One of the “iconic moments in American history” is scrutinized in heroic detail.

Gardner’s books previously took on such iconic figures as Jesse James (Shot All to Hell: Jesse James, the Northfield Raid, and the Wild West’s Greatest Escape, 2014, etc.), Pat Garrett, and Billy the Kid. He writes that Theodore Roosevelt believed Spain was an Old World, “weak and decadent” relic, its occupation of Cuba outrageous.

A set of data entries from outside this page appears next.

Within MS2, Sr₄Zn (Pm-3m) (keeping the Sr₄Ag lattice) (remark: doubtful) is found to have a density of states within about 0.2 eV of the Fermi level of 1.599 states/eV per atom. Within DFT (PBEsol), MgPt₅ (Cmmm) (uniaxial [100] strain of +1.5%) is found to have a density of states within about 0.2 eV of the Fermi level of 0.785 states/eV per atom, an energy relative to the unstrained cell of 1.949 meV/atom and a uniaxial stress, positive in tension of 2.940 GPa. VAl (R-3m) was studied in r²SCAN-L, where its density of states within about 0.2 eV of the Fermi level equals 0.913 states/eV per atom, its mean Fermi velocity equals 3.105 10⁵ m/s and its energy relative to the Cmmm structure equals 185.3 meV/atom. Within DFT (r2SCAN), MoAu₃ (P6₃/mmc) (keeping the MoIr₃ lattice) is found to have a density of states within about 0.2 eV of the Fermi level of 0.864 states/eV per atom. Ta₅Ru (Cmmm) (uniaxial [100] strain of +4.5%) was studied in DFT-LDA, where its density of states within about 0.2 eV of the Fermi level equals 0.760 states/eV per atom. Na₂NiO₂ (R-3m) (keeping the Ag₂NiO₂ lattice) was studied in rev-vdW-DF2, where its density of states within about 0.2 eV of the Fermi level equals 0.536 states/eV per atom, its spin polarisation near the Fermi level equals 84.90 % and its largest spin moment on one atom equals 0.873 μB. Within DFT (r2SCAN), NbWAl (Cmcm) is found to have a density of states within about 0.2 eV of the Fermi level of 0.369 states/eV per atom, a Drude plasma energy (mean over directions) of 4.481 eV and a resistivity times mean free path, ρλ (mean over directions) of 15.53 10⁻¹⁶ Ω m². Within M06-SX, Mg₂LaAs₂ (P-3m1) is found to have a density of states within about 0.2 eV of the Fermi level of 0.255 states/eV per atom. Within rMS-RPBEl, GeSe2 (I4/mcm) (on the lattice of PbSe2) is found to have a density of states within about 0.2 eV of the Fermi level of 0.084 states/eV per atom. Within DFT (r2SCAN), WRhPt (Imm2) is found to have a density of states within about 0.2 eV of the Fermi level of 0.553 states/eV per atom, a mean Fermi velocity of 6.089 10⁵ m/s, a Drude plasma energy (mean over directions) of 6.483 eV and a resistivity times mean free path, ρλ (mean over directions) of 8.202 10⁻¹⁶ Ω m². MgY₂ (P4/mmm) was studied in WC, where its density of states within about 0.2 eV of the Fermi level equals 1.393 states/eV per atom. Within WC, TiIr₇ (Fm-3m) is found to have a density of states within about 0.2 eV of the Fermi level of 0.629 states/eV per atom. Within DFT-LDA, PdGe₂ (Pnnm) is found to have a density of states within about 0.2 eV of the Fermi level of 0.340 states/eV per atom. Au₂In₂BiSb (P-4m2) (+3% equibiaxial strain in (001), other strain components zero) was studied in SCAN+rVV10, where its density of states within about 0.2 eV of the Fermi level equals 0.337 states/eV per atom, its energy relative to the unstrained cell equals 22.07 meV/atom and its mean in-plane stress, positive in tension equals 4.481 GPa. Within hybrid DFT (HSE06), CaZnAgSi₂ (I-4m2) is found to have a density of states within about 0.2 eV of the Fermi level of 0.157 states/eV per atom. Within DFT-LDA, AlNb₂B₆ (P6/mmm) (keeping the MgNb₂B₆ lattice) is found to have a density of states within about 0.2 eV of the Fermi level of 0.245 states/eV per atom. Within r²SCAN+D3(BJ), TaVCSe₂ (P3m1) (keeping the TaNbCSe₂ lattice) is found to have a density of states within about 0.2 eV of the Fermi level of 0.270 states/eV per atom. BiIn₂SbTe₆ (Cm) was studied in OFR2, where its density of states within about 0.2 eV of the Fermi level equals 0.100 states/eV per atom. Within hybrid DFT (HSE06), RhPdO₂ delafossite (uniaxial [11-20] strain of -3%) is found to have a density of states within about 0.2 eV of the Fermi level of 0.089 states/eV per atom, an energy relative to the unstrained cell of 6.985 meV/atom and a uniaxial stress, positive in tension of -6.266 GPa. Within HSEsol+SOC, ZrAuCu₂ (Pmm2) (keeping the ZrAuAg₂ lattice) is found to have a density of states within about 0.2 eV of the Fermi level of 0.535 states/eV per atom and a mean Fermi velocity of 5.016 10⁵ m/s. LaPdAuAg (R3m) was studied in DFT-LDA, where its density of states within about 0.2 eV of the Fermi level equals 0.419 states/eV per atom and its mean Fermi velocity equals 5.285 10⁵ m/s. Within DFT (PBEsol), NdNi₄In (F-43m) (remark: doubtful) is found to have a density of states within about 0.2 eV of the Fermi level of 1.858 states/eV per atom and a spin polarisation near the Fermi level of 72.18 %. Within HISS, Ba₃La (Cmmm) is found to have a density of states within about 0.2 eV of the Fermi level of 1.066 states/eV per atom, a shear modulus (Hill average) of 7.20 GPa, a Young's modulus (Hill average) of 17.92 GPa, a Poisson's ratio (Hill average) of 0.245, a longitudinal speed of sound in a polycrystal of 2.320 km/s and a transverse speed of sound in a polycrystal of 1.348 km/s. Within DFT (r2SCAN), Ta₂TiW₃ (Cmmm) is found to have a density of states within about 0.2 eV of the Fermi level of 1.013 states/eV per atom, a Drude plasma energy (mean over directions) of 6.711 eV and a resistivity times mean free path, ρλ (mean over directions) of 6.600 10⁻¹⁶ Ω m². Mo₄SnGeC₂ (P-6m2) was studied in r²SCAN+SOC, where its density of states within about 0.2 eV of the Fermi level equals 0.552 states/eV per atom. Sr₂PtNi₃ (R-3m) was studied in SCAN+rVV10, where its density of states within about 0.2 eV of the Fermi level equals 0.860 states/eV per atom. CaYAu₂Ga₄ (Amm2) was studied in hybrid DFT (HSE06), where its density of states within about 0.2 eV of the Fermi level equals 0.185 states/eV per atom. SiZrCN (R3m) was studied in DFT (PBEsol), where its density of states within about 0.2 eV of the Fermi level equals 0.277 states/eV per atom, its mean Fermi velocity equals 6.078 10⁵ m/s, its Drude plasma energy (mean over directions) equals 5.409 eV, its Drude plasma energy (in the basal plane) equals 5.499 eV, its Drude plasma energy (along c) equals 5.224 eV and its resistivity times mean free path, ρλ (mean over directions) equals 11.18 10⁻¹⁶ Ω m². In3Sc2Au2Zn (P-4m2) (on the lattice of Mg3Sc2Au2Zn) was studied in hybrid DFT (HSE06), where its density of states within about 0.2 eV of the Fermi level equals 0.364 states/eV per atom. Nb₂V₃Al (R-3m) (biaxial ε∥ = +1.2%, (11-20) plane) was studied in DFT-LDA, where its density of states within about 0.2 eV of the Fermi level equals 1.055 states/eV per atom. Within DFT (PBEsol), In₄AlAs₃Sb₂ (R3m) is found to have a density of states within about 0.2 eV of the Fermi level of 0.040 states/eV per atom, a shear modulus (Hill average) of 24.23 GPa, a Young's modulus (Hill average) of 62.79 GPa, an elastic constant C11 of 86.54 GPa, an elastic constant C12 of 35.26 GPa and an elastic constant C13 of 30.09 GPa. V₂AlC MAX phase (P6₃/mmc) (-1.5% equibiaxial strain in (11-20), other strain components zero) was studied in DFT-LDA, where its density of states within about 0.2 eV of the Fermi level equals 0.519 states/eV per atom, its energy relative to the unstrained cell equals 8.218 meV/atom and its mean in-plane stress, positive in tension equals -7.776 GPa.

First-principles data

Within r2SCAN, rutile-type chromium dioxide(100) surface (8.8 Å thin film) is found to have a magnetization M of 0.7 μB/atom.

Within HSE06, the (010) surface of MgCdS2 (space group Pmc21) (21.1 Å film) is found to have a surface energy of 0.4 J m-2.

Re substituting for Pb in rock-salt PbTe (space group Fm-3m) (12.5% Re) was studied in r2SCAN (remark: doubtful: the moment doesn't fit the electron count, so bands are partly filled on this k-mesh), where its calculated occupied-unoccupied gap equals 0.000 eV.

Sc$_{2}$ZrN$_{3}$(001) surface (space group #71) (19.1 Å thin film) was studied in HSE06, where its DOS near E$_{F}$ (about ±0.2 eV) equals 0.207 states/eV per atom.

Within r2SCAN, BaMgAsF(100) surface (space group #129) (6.5 Å thin film) is found to have a surface energy of 0.9 J m-2.

Within N12, Zn$_{5}$S$_{3}$Se$_{2}$(100) surface (space group #44) (3.9 Å thin film) is found to have an ionization energy of 5.9 eV.

MgCdZn$_{2}$O$_{4}$ (space group #25) was studied in TM, where its calculated max. energy gap near E$_{F}$ equals 0.702 eV and its calculated occupied-unoccupied gap equals 0.702 eV.

A (111) surface slab of TiAl$_{3}$ (titanium trialuminide) (roughly 11 Å in thickness, outermost Al sites occupied by Pt) was studied in BEEF-vdW, where its calculated band-gap energy equals 0.0 eV.

A neutral As-on-In antisite in InGa3P3As (space group R3m) (32-atom cell, from the pure elements) was studied in r2SCAN+rVV10, where its defect formation energy equals 1.6 eV.

Ti$_{6}$CN$_{2}$(001) surface (space group #136) (18.2 Å thin film) was studied in r2SCAN, where its DOS near E$_{F}$ (about ±0.2 eV) equals 0.654 states/eV per atom.

Within r2SCAN, a Cd dopant on a Sc site in Sc$_{2}$In$_{2}$GaN$_{5}$ (space group #71) (1-in-6 replacement) is found to have a total spin magnetic moment of the cell of 0.957 Bohr magnetons and a maximum local spin moment of 0.139 Bohr magnetons.

A (110) film of YPd2Sn (about 7 Å thick, with Rh for the outermost Pd) was studied in HSE06, where its calculated band-gap energy equals 0.0 eV.

A Ti dopant on a Sn site in Pd$_{6}$SnTe$_{2}$ (space group #8) (1-in-4 replacement) was studied in HSE06, where its DOS near E$_{F}$ (about ±0.4 eV) equals 0.338 states/eV per atom.

Neutral S on the Mo site in WMo$_{2}$SnS$_{8}$ (space group #187) (48-atom supercell, referenced to the pure elements) was studied in SevenNet-0+D3(BJ) (machine-learned potential), where its defect formation energy equals 4.7 eV.

Within PET-OMat-S (machine-learned potential), PtGaAl$_{4}$(110) surface (space group #141) (10.5 Å thin film) is found to have a surface energy of 1.1 J m-2.

SrRuP$_{2}$O$_{8}$ (space group #12) was studied in LDA, where its maximum local spin moment equals 1.349 Bohr magnetons.

A Pt dopant on a Rh site in NbRhSi (space group #62) (1-in-8 replacement) was studied in SevenNet-0 (machine-learned potential), where its energy of substitution equals 0.1 eV.

Within LDA, BaCaScTaO6 (space group F-43m) (remark: doubtful: the cell and its end members may not have kept one structure) is found to have a mixing energy relative to Ba$_{2}$ScTaO$_{6}$ and Ca$_{2}$ScTaO$_{6}$ in the Fm-3m structure of 11.29 meV atom⁻¹.

Within PBEsol, HfS3 (space group P21/m) is found to have a calculated max. energy gap near E$_{F}$ of 1.006 eV and a calculated occupied-unoccupied gap of 1.006 eV. Experimentally, it has an optical gap of 2.8 eV (ZrSe3 type, optical absorption).

IrNiCu$_{2}$(110) surface (space group #99) (7.4 Å thin film) was studied in MGGAC, where its vacuum work function equals 5.0 eV.

Within OFR2, a neutral missing Mo atom in W$_{3}$Mo$_{3}$Al$_{2}$ (space group #155) (32-atom supercell, referenced to the pure elements) (remark: doubtful: it includes the strain energy of another functional's geometry) is found to have a defect formation energy of 3.6 eV.

Within HSE06, a Ru dopant on a Co site in MnCoGe (space group #194) (1-in-12 replacement) (remark: doubtful: it includes the strain energy of another functional's geometry) is found to have an energy of substitution of -0.4 eV.

Within optB88-vdW, Ti$_{3}$Se$_{4}$(010) surface (space group #12) (5.2 Å thin film) is found to have a vacuum work function of 4.8 eV.

An Ag dopant on a Pd site in Pd$_{2}$B (space group #58) (1-in-16 replacement) was studied in HISS, where its DOS near E$_{F}$ (about ±0.4 eV) equals 0.201 states/eV per atom.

Roosevelt was assistant secretary of the Navy when the Spanish-American War broke out in 1898. Ambitious, intense, and energetic, he had been aching to be in a war—“nothing was going to keep him from the battlefield.” He resigned his position and a month later was off to Texas to join the First United States Volunteer Calvary as second in command, a 38-year-old lieutenant colonel. The Rough Riders, as newspapers called them, were a “ragtag regiment of Southwestern cowpunchers, Oklahoma Indians, Ivy League football stars, and champion polo players.” Roosevelt loved it: “I put myself in the way of things happening, and they happened.” They arrived by boat at Santiago in June. After experiencing some action, the penultimate event took place on July 1. Roosevelt, astride his horse, Little Texas, led his men up the hill yelling “Forward, March!” bullets from the Spanish soldiers’ rifles whistling by. One soldier wrote home: “I really believe firmly now, that they cannot kill him.” They took the hill but suffered casualties. The “splendid little war” lasted 10 weeks, and Roosevelt was elected governor of New York a year later. Numerous quotes from letters, journals, and memoirs bring this adventurous story to life. There are many books about this event, including Roosevelt’s own. Gardner’s short-paragraphed, fast-paced, and thoroughly researched addition will appeal to teens as well.

A rousing and robust story about the immortal charge and the significant role played in the war by Theodore Roosevelt, the only American president to be awarded the Medal of Honor.